• ASSIGNMENT: The records are to be repeated in full. Every line must match.

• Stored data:

"""

DFT results

## PtCs₂Cl₂Br₂ (space group Pmm2), neutral bromine-site vacancy, 28-atom supercell
WC results
net spin magnetization integrated over the cell: 1 μ_B
maximum spin magnetic moment on a single atom: 0.700 μ_B

## YNiSiN (space group P4/nmm)
HSE06 results
calculated bandgap energy: 0.0 eV

## NaBaHgBi (space group F-43m), neutral Ba vacancy, 32-atom cell, from the pure elements
r2SCAN results
formation enthalpy: 3.3 eV

## Sc5Co2As (space group Fmmm), neutral Co vacancy, 32-atom cell
HSE06 results
electronic DOS in a window of about ±0.4 eV centered on the Fermi energy: 0.629 states/eV per atom

## Mn₅HfO₆ (space group P6̄)
SOGGA11 results
remark: not the ground state
cell volume per atom: 12 Å³/atom

## Na₂RbSbO₄ (space group I4̄2m), (100) surface, 5.9 Å thick film
r2SCAN results
calculated direct band gap: 3.353 eV

## Ti2W (space group P-3m1)
HSE12s results
electronic DOS in a window of about ±0.4 eV centered on the Fermi energy: 1.123 states/eV per atom

## Ru₂LaGeN (space group Cmcm), neutral lanthanum-site vacancy, 30-site supercell, all Δμ = 0 relative to the elemental phases
HSE06 results
remark: doubtful: it includes the strain energy of another functional's geometry
formation enthalpy: 5.0 eV

## CsLi2BiBr6 (space group R-3), Pd substituting for Li, 1 in 6
DD-r²SCANH results
remark: doubtful
calculated largest spacing between adjacent energy levels near the Fermi level: 4.361 eV

## La2Cr2CSi2 (space group I4/mmm), (100) surface, 7.9 Å film
PBEsol results
surface energy per unit area: 1.5 J/m^2

## Sc₈GeAs₅ (space group I4̄), phosphorus-for-arsenic substitution (site 1 of 2), 1/10 substitution
HSE06 results
substitution energy E_sub: -0.2 eV

## NiPt₄Fe₄ (space group I4/mmm)
PBEsol results
magnetic moment: 1.5 Bohr magnetons per atom

## AlGa₂B₂As₅ (space group R3m), (112̄0) surface, 5.6 Å thick film
HSE06 results
remark: doubtful: it includes the strain energy of another functional's geometry
surface energy per unit area: 0.7 J/m^2

## MgZr2As2 (space group P4/mbm), (100) surface, 14.6 Å film
HSE06 results
electronic DOS in a window of about ±0.2 eV centered on the Fermi energy: 0.654 states/eV per atom

## AsS₂, neutral sulfur-site vacancy (next to 2 As) in a sheet, 30-atom simulation cell, S-rich chemical potentials
LDA results
remark: doubtful: it includes the strain energy of another functional's geometry
formation enthalpy: 1.2 eV

## ScRhZn4 (space group F-43m), W substituting for Sc, 1 in 4
r²SCAN+D3(BJ)-ATM results
net spin magnetization integrated over the cell: 3 μ_B
maximum spin magnetic moment on a single atom: 1.668 μ_B

## Al₁₂Mo (space group Im3̄)
PBEsol results
electronic DOS in a window of about ±0.4 eV centered on the Fermi energy: 0.341 states/eV per atom

## ordered BeGeP₁.₅Sb₀.₅ (space group C2)
r2SCAN results
E_f: -0.2 eV/atom

## Pt3AgZn2 (space group P4/mmm), neutral Ag vacancy, 24-atom cell, from the pure elements
r2SCAN results
formation enthalpy: 1.4 eV

## zinc-blende ZnTe, (110) surface, 8.6 Å thick film
PBEsol results
E_vac − E_VBM: 5.2 eV
experimental value: ionisation energy = 5.76 eV ((110) face)

## PtSn₃S₃Se₅ (space group P3m1), zirconium-for-platinum substitution, 1/4 substitution
r2SCAN results
calculated largest spacing between adjacent energy levels near the Fermi level: 0.820 eV
calculated energy gap between occupied and unoccupied states: 0.820 eV

## SnFe₅ (space group P2/m)
PBEsol results
electronic DOS in a window of about ±0.4 eV centered on the Fermi energy: 0.882 states/eV per atom
spin polarisation in the vicinity of the Fermi level: 1.16 %
maximum spin magnetic moment on a single atom: 2.433 μ_B

## Ni₃Ru₅ (space group P3m1)
HSE06 results
electronic DOS in a window of about ±0.4 eV centered on the Fermi energy: 0.686 states/eV per atom

## WAl₂O₆ (space group P3̄1m), (112̄0) surface, 4.8 Å thick film
LDA results
conduction band minimum below the vacuum level: 4.8 eV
First-principles data

Task: estimate the GGA-PBEsol result for Hf2TiN2 (R-3m).
Answer: bulk modulus 207 GPa

Task: estimate the GGA-PBEsol result for AgAuInNi (#119).
Answer: bulk modulus 142 GPa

Q: What does the study of a defect in HSE06 (with r2SCAN's lattice and size correction) give for Ge(Bi) in bismuth oxyselenide (Bi2O2Se) in I4/mmm?
A: The donor level below the CBM (HSE06) is 0.29 eV, the defect acceptor ionization energy EA − EV calculated with HSE06 is 0.80 eV and the HSE06 energy separation between the deepest defect level and the nearest band edge is 0.29 eV.

Q: What does the study of a defect in HSE06 (with r2SCAN's lattice and size correction) give for Sb(Zr) in ferroelectric orthorhombic zirconia?
A: The donor level below the CBM (HSE06) is 2.27 eV, the defect acceptor ionization energy EA − EV calculated with HSE06 is 3.23 eV and the HSE06 energy separation between the deepest defect level and the nearest band edge is 2.27 eV.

Calculated properties

monoclinic C14H8S4 (space group Cc, No. 9) / r2SCAN+rVV10 / bulk modulus: 12 GPa
hexagonal Ca3IrIn3Ge2 (space group P-62m, No. 189) / r2SCAN / electrons per atom (filled shells, Ir 5d): 8.3 / band centre from the Fermi level (filled shells, Ir 5d): -1.88 eV / electrons per atom (filled shells, In 5s): 1.2 / band centre from the Fermi level (filled shells, In 5s): -5.73 eV / electrons per atom (filled shells, In 5p): 2.3 / band centre from the Fermi level (filled shells, In 5p): -2.98 eV
γ-LiV2O5 / r2SCAN+U / electron effective mass: 18.00 electron masses
tetragonal Ca2Cu3ZnSn4 (space group P-4m2, No. 115) / r2SCAN / unscreened plasma energy of free electrons: 5.15 eV / least unscreened plasma energy over polarisations: 4.07 eV / lowest plasmon: 12.81 eV / sunlight absorbed by an opaque piece: 41 % / daylight through a 10 nm film: 30 % / width of hyperbolic range: 0.00 eV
Compound; Symmetry; Case; Theory; Remark; Result
B2NAs; C2/m; (010)-oriented surface, 3.9 Å thin film; r²SCAN+rVV10; doubtful: it includes the strain energy of another functional's geometry; surface formation energy 1.40 J/m²
AuIn2; Fm-3m; (110) surface, 6.9 Å film; r2SCAN meta-GGA; -; surface formation energy 0.65 J/m²
Co2Ag; P-3m1; gold dopant on a cobalt site, doped with 25% gold; DFT (PBE); -; "density of states within about 0.4 eV of the Fermi energy 0.970 states/eV per atom; spin polarization near E_F -69.42 %; net spin magnetic moment per cell 5.187 μB; largest atomic spin magnetic moment 1.817 μB"
GaAl3P3As; Pmm2; Sn substituting for Ga, 1 in 4; DFT (PBE); -; "cell parameter a 3.950 Å; length of lattice vector b 3.960 Å; lattice parameter c 11.16 Å; ⟨d_NN⟩ (dopant site, 4-fold coordination) 2.571 Å; per-atom volume change ΔV/V_0 1.446 %"
WC-type MoN; P-6m2; (11-20) surface, 8.6 Å film; DFT (PBE); -; surface formation energy 1.83 J/m²
K8SnSi3O12; Pm; -; DFT-LDA; -; V/N 14.1 A^3/atom
Ga2TeSe; Cm; two-dimensional crystal, 3 monolayers; PBE+D3(BJ); doubtful; mean layer spacing 5.535 Å
La2SSe2; P-6m2; (11-20) surface, 4.6 Å film; r2SCAN meta-GGA; -; ionization energy 4.80 eV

"""

• SOLUTION FOR THIS PROBLEM:
DFT results

## PtCs₂Cl₂Br₂ (space group Pmm2), neutral bromine-site vacancy, 28-atom supercell
WC results
net spin magnetization integrated over the cell: 1 μ_B
maximum spin magnetic moment on a single atom: 0.700 μ_B

## YNiSiN (space group P4/nmm)
HSE06 results
calculated bandgap energy: 0.0 eV

## NaBaHgBi (space group F-43m), neutral Ba vacancy, 32-atom cell, from the pure elements
r2SCAN results
formation enthalpy: 3.3 eV

## Sc5Co2As (space group Fmmm), neutral Co vacancy, 32-atom cell
HSE06 results
electronic DOS in a window of about ±0.4 eV centered on the Fermi energy: 0.629 states/eV per atom

## Mn₅HfO₆ (space group P6̄)
SOGGA11 results
remark: not the ground state
cell volume per atom: 12 Å³/atom

## Na₂RbSbO₄ (space group I4̄2m), (100) surface, 5.9 Å thick film
r2SCAN results
calculated direct band gap: 3.353 eV

## Ti2W (space group P-3m1)
HSE12s results
electronic DOS in a window of about ±0.4 eV centered on the Fermi energy: 1.123 states/eV per atom

## Ru₂LaGeN (space group Cmcm), neutral lanthanum-site vacancy, 30-site supercell, all Δμ = 0 relative to the elemental phases
HSE06 results
remark: doubtful: it includes the strain energy of another functional's geometry
formation enthalpy: 5.0 eV

## CsLi2BiBr6 (space group R-3), Pd substituting for Li, 1 in 6
DD-r²SCANH results
remark: doubtful
calculated largest spacing between adjacent energy levels near the Fermi level: 4.361 eV

## La2Cr2CSi2 (space group I4/mmm), (100) surface, 7.9 Å film
PBEsol results
surface energy per unit area: 1.5 J/m^2

## Sc₈GeAs₅ (space group I4̄), phosphorus-for-arsenic substitution (site 1 of 2), 1/10 substitution
HSE06 results
substitution energy E_sub: -0.2 eV

## NiPt₄Fe₄ (space group I4/mmm)
PBEsol results
magnetic moment: 1.5 Bohr magnetons per atom

## AlGa₂B₂As₅ (space group R3m), (112̄0) surface, 5.6 Å thick film
HSE06 results
remark: doubtful: it includes the strain energy of another functional's geometry
surface energy per unit area: 0.7 J/m^2

## MgZr2As2 (space group P4/mbm), (100) surface, 14.6 Å film
HSE06 results
electronic DOS in a window of about ±0.2 eV centered on the Fermi energy: 0.654 states/eV per atom

## AsS₂, neutral sulfur-site vacancy (next to 2 As) in a sheet, 30-atom simulation cell, S-rich chemical potentials
LDA results
remark: doubtful: it includes the strain energy of another functional's geometry
formation enthalpy: 1.2 eV

## ScRhZn4 (space group F-43m), W substituting for Sc, 1 in 4
r²SCAN+D3(BJ)-ATM results
net spin magnetization integrated over the cell: 3 μ_B
maximum spin magnetic moment on a single atom: 1.668 μ_B

## Al₁₂Mo (space group Im3̄)
PBEsol results
electronic DOS in a window of about ±0.4 eV centered on the Fermi energy: 0.341 states/eV per atom

## ordered BeGeP₁.₅Sb₀.₅ (space group C2)
r2SCAN results
E_f: -0.2 eV/atom

## Pt3AgZn2 (space group P4/mmm), neutral Ag vacancy, 24-atom cell, from the pure elements
r2SCAN results
formation enthalpy: 1.4 eV

## zinc-blende ZnTe, (110) surface, 8.6 Å thick film
PBEsol results
E_vac − E_VBM: 5.2 eV
experimental value: ionisation energy = 5.76 eV ((110) face)

## PtSn₃S₃Se₅ (space group P3m1), zirconium-for-platinum substitution, 1/4 substitution
r2SCAN results
calculated largest spacing between adjacent energy levels near the Fermi level: 0.820 eV
calculated energy gap between occupied and unoccupied states: 0.820 eV

## SnFe₅ (space group P2/m)
PBEsol results
electronic DOS in a window of about ±0.4 eV centered on the Fermi energy: 0.882 states/eV per atom
spin polarisation in the vicinity of the Fermi level: 1.16 %
maximum spin magnetic moment on a single atom: 2.433 μ_B

## Ni₃Ru₅ (space group P3m1)
HSE06 results
electronic DOS in a window of about ±0.4 eV centered on the Fermi energy: 0.686 states/eV per atom

## WAl₂O₆ (space group P3̄1m), (112̄0) surface, 4.8 Å thick film
LDA results
conduction band minimum below the vacuum level: 4.8 eV
First-principles data

Task: estimate the GGA-PBEsol result for Hf2TiN2 (R-3m).
Answer: bulk modulus 207 GPa

Task: estimate the GGA-PBEsol result for AgAuInNi (#119).
Answer: bulk modulus 142 GPa

Q: What does the study of a defect in HSE06 (with r2SCAN's lattice and size correction) give for Ge(Bi) in bismuth oxyselenide (Bi2O2Se) in I4/mmm?
A: The donor level below the CBM (HSE06) is 0.29 eV, the defect acceptor ionization energy EA − EV calculated with HSE06 is 0.80 eV and the HSE06 energy separation between the deepest defect level and the nearest band edge is 0.29 eV.

Q: What does the study of a defect in HSE06 (with r2SCAN's lattice and size correction) give for Sb(Zr) in ferroelectric orthorhombic zirconia?
A: The donor level below the CBM (HSE06) is 2.27 eV, the defect acceptor ionization energy EA − EV calculated with HSE06 is 3.23 eV and the HSE06 energy separation between the deepest defect level and the nearest band edge is 2.27 eV.

Calculated properties

monoclinic C14H8S4 (space group Cc, No. 9) / r2SCAN+rVV10 / bulk modulus: 12 GPa
hexagonal Ca3IrIn3Ge2 (space group P-62m, No. 189) / r2SCAN / electrons per atom (filled shells, Ir 5d): 8.3 / band centre from the Fermi level (filled shells, Ir 5d): -1.88 eV / electrons per atom (filled shells, In 5s): 1.2 / band centre from the Fermi level (filled shells, In 5s): -5.73 eV / electrons per atom (filled shells, In 5p): 2.3 / band centre from the Fermi level (filled shells, In 5p): -2.98 eV
γ-LiV2O5 / r2SCAN+U / electron effective mass: 18.00 electron masses
tetragonal Ca2Cu3ZnSn4 (space group P-4m2, No. 115) / r2SCAN / unscreened plasma energy of free electrons: 5.15 eV / least unscreened plasma energy over polarisations: 4.07 eV / lowest plasmon: 12.81 eV / sunlight absorbed by an opaque piece: 41 % / daylight through a 10 nm film: 30 % / width of hyperbolic range: 0.00 eV
Compound; Symmetry; Case; Theory; Remark; Result
B2NAs; C2/m; (010)-oriented surface, 3.9 Å thin film; r²SCAN+rVV10; doubtful: it includes the strain energy of another functional's geometry; surface formation energy 1.40 J/m²
AuIn2; Fm-3m; (110) surface, 6.9 Å film; r2SCAN meta-GGA; -; surface formation energy 0.65 J/m²
Co2Ag; P-3m1; gold dopant on a cobalt site, doped with 25% gold; DFT (PBE); -; "density of states within about 0.4 eV of the Fermi energy 0.970 states/eV per atom; spin polarization near E_F -69.42 %; net spin magnetic moment per cell 5.187 μB; largest atomic spin magnetic moment 1.817 μB"
GaAl3P3As; Pmm2; Sn substituting for Ga, 1 in 4; DFT (PBE); -; "cell parameter a 3.950 Å; length of lattice vector b 3.960 Å; lattice parameter c 11.16 Å; ⟨d_NN⟩ (dopant site, 4-fold coordination) 2.571 Å; per-atom volume change ΔV/V_0 1.446 %"
WC-type MoN; P-6m2; (11-20) surface, 8.6 Å film; DFT (PBE); -; surface formation energy 1.83 J/m²
K8SnSi3O12; Pm; -; DFT-LDA; -; V/N 14.1 A^3/atom
Ga2TeSe; Cm; two-dimensional crystal, 3 monolayers; PBE+D3(BJ); doubtful; mean layer spacing 5.535 Å
La2SSe2; P-6m2; (11-20) surface, 4.6 Å film; r2SCAN meta-GGA; -; ionization energy 4.80 eV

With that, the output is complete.